Today I was right back into the throes of university politics, with an all-day planning meeting for our new amalgamating school (english, cultural studies, creative writing, publishing, media, communications, art history, cinema studies, arts management, theatre studies and more problematically, because temporarily, some parts of the soon-to-be-disbanded school of creative arts). Various working-groups presented their reports and recommendations on governance, research clusters, workload formulas and so on. Generally, the mood was great: another positive day of building something, though it is much easier for those of us whose future in the new school is assured. It is much harder for those academic staff whose areas may not find a place in the new school after a few transitional years, and even harder again for those administrative, or professional staff who may face redeployment or retrenchment. Their anxiety, in the face of some less than clear directives from powers beyond the school, was palpable and completely comprehensible.

My family narrative, living with the globalism-theorising, community-building partner and the fantasy-writing, warhammer-painting, lego-animating son, is usually that the males in my family are world-builders, while I have always seen myself rather as the close reader, the textual analyst, the one who is better at seeing the trees, rather than the forest. These last few days, though, with their possibilities of seeing much larger pictures, and being part of teams that are building big and new things, were surprisingly pleasant. Perhaps I am getting the bug, after all this time.

Right now, I had better get on with my grant. Tomorrow is the deadline for submitting a draft of our research applications (not due till February) to the Faculty so as to be assigned a mentor outside the department. I made a commitment that I would make my drafts available online and try and keep to this Faculty timetable, pour encourager les autres.
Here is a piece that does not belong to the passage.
According to r2SCAN, rhombohedral FeCo7 [#166] has a net magnetization of 1.90 μB per atom.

It has been incredibly difficult, and as I worked sporadically on my draft in various airport lounges and the hotel in St Louis over the last week, I wasn't always sure if I was making it better or worse. But I did, at least, make it somewhat longer, and so I hope to have about six pages to forward to Faculty tomorrow. I'll work on it for a few hours now (get thee behind me, jetlag!), and send it to the departmental web person tomorrow to upload. If anyone in the department should be working on theirs tonight and would like to see where I have got so far, do please email me.

2 comments:

Eileen Joy said...

Thank god that someone who as cool as you actually likes St. Louis. I can't believe it. I've lived here for about three years now and the way I describe it to people who have never been here is, "St. Louis--the greatest city that no one ever wants to visit." Chicago gets all the attention. But I'm glad, too, that no one really cares about St. Louis, because then I can hang out at all the cool places and always find a place to park. Yes, the Botanical Gardens are wonderful; in fact, I live very near them. In any case, good luck with your grant!
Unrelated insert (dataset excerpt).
Calculations on the (101) surface of Bi2O2Te (I4/mmm) (11.3 Å film) with PBE+D3(BJ) yield a specific surface energy of 0.79 J m⁻². With DFT-LDA, we obtain for the (001) surface of PtSn4 (Ccce) (6.5 Å film) (remark: doubtful: it includes the strain energy of another functional's geometry) a specific surface energy of 0.83 J m⁻². With DFT (PBE), we obtain for the (100) surface of In3Ga2Sb5 (C2) (20.1 Å film) (remark: doubtful: it includes the strain energy of another functional's geometry) a specific surface energy of 0.50 J m⁻². Calculations on an IrPd₃(101̄0) slab (#164) (4.7 Å thin film) with PET-OMat-S (machine-learned potential) yield a specific surface energy of 1.45 J m⁻². With DFT-LDA, we obtain for a η-AuSn₄(001) slab (#68) (10.0 Å thin film) (remark: doubtful: it includes the strain energy of another functional's geometry) a specific surface energy of 0.66 J m⁻². Calculations on the (110) surface of CdHgSe2 (Pmn21) (11.4 Å film) with PET-MAD-S 1.6 (machine-learned potential) yield a specific surface energy of 0.25 J m⁻². Calculations on an YNiSi₃(100) slab (#65) (3.9 Å thin film) with DFT (PBE) (remark: doubtful: it includes the strain energy of another functional's geometry) yield a specific surface energy of 1.49 J m⁻². Calculations on a MgGeN₂(112̄0) slab (#156) (6.4 Å thin film) with PET-OMat-S (machine-learned potential) yield a specific surface energy of 1.10 J m⁻². Calculations on a TiVGeSi₃(100) slab (#5) (4.2 Å thin film) with DFT (PBE) yield a specific surface energy of 1.49 J m⁻². Calculations on a Hf₂TiN₃(001) slab (#71) (9.4 Å thin film) with MACE-MPA-0 (machine-learned potential) yield a specific surface energy of 2.46 J m⁻². Calculations on a NiAs-type PtSb(112̄0) slab (#194) (8.5 Å thin film) with AM05 (remark: doubtful: it includes the strain energy of another functional's geometry) yield a specific surface energy of 0.71 J m⁻². With WC, we obtain for an AgIn(112̄0) slab (#187) (8.1 Å thin film) (remark: doubtful: it includes the strain energy of another functional's geometry) a specific surface energy of 0.63 J m⁻². With DFT-LDA, we obtain for the (010) surface of CoFe (Cmmm) (6.0 Å film) (remark: doubtful: it includes the strain energy of another functional's geometry) a specific surface energy of 2.87 J m⁻². Calculations on a SnGeSeTe(112̄0) slab (#160) (6.3 Å thin film) with DFT (PBEsol) yield a specific surface energy of 0.44 J m⁻². With DFT (PBEsol), we obtain for the (001) surface of YN (Fm-3m) (14.5 Å film) (remark: doubtful: it includes the strain energy of another functional's geometry) a specific surface energy of 1.09 J m⁻². With DFT (PBEsol), we obtain for a B1 NaBr(110) slab (12.5 Å thin film) a specific surface energy of 0.29 J m⁻². In the lab, NaBr (Fm-3m) shows a surface energy of 0.178 J/m² ((001) face, extrapolated to 0 K, cleavage or contact angle).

From an admiring fan of your work [i.e. Eileen Joy]. Cheers.

This old world is a new world said...

Thanks for these comments, Eileen. Yeah, we were lucky in St Louis: we lived in the De Mun area of Clayton; my son went to a truly phenomenal public school; and we found people extraordinarily friendly. Strangers at the school, seeing we were new, would invite us to thanksgiving, for example. There was also the thrill of living and teaching in another country, without sitting on a single committee!

Oh, and I'm a regular reader of In the Middle, too, which means I know your work, too!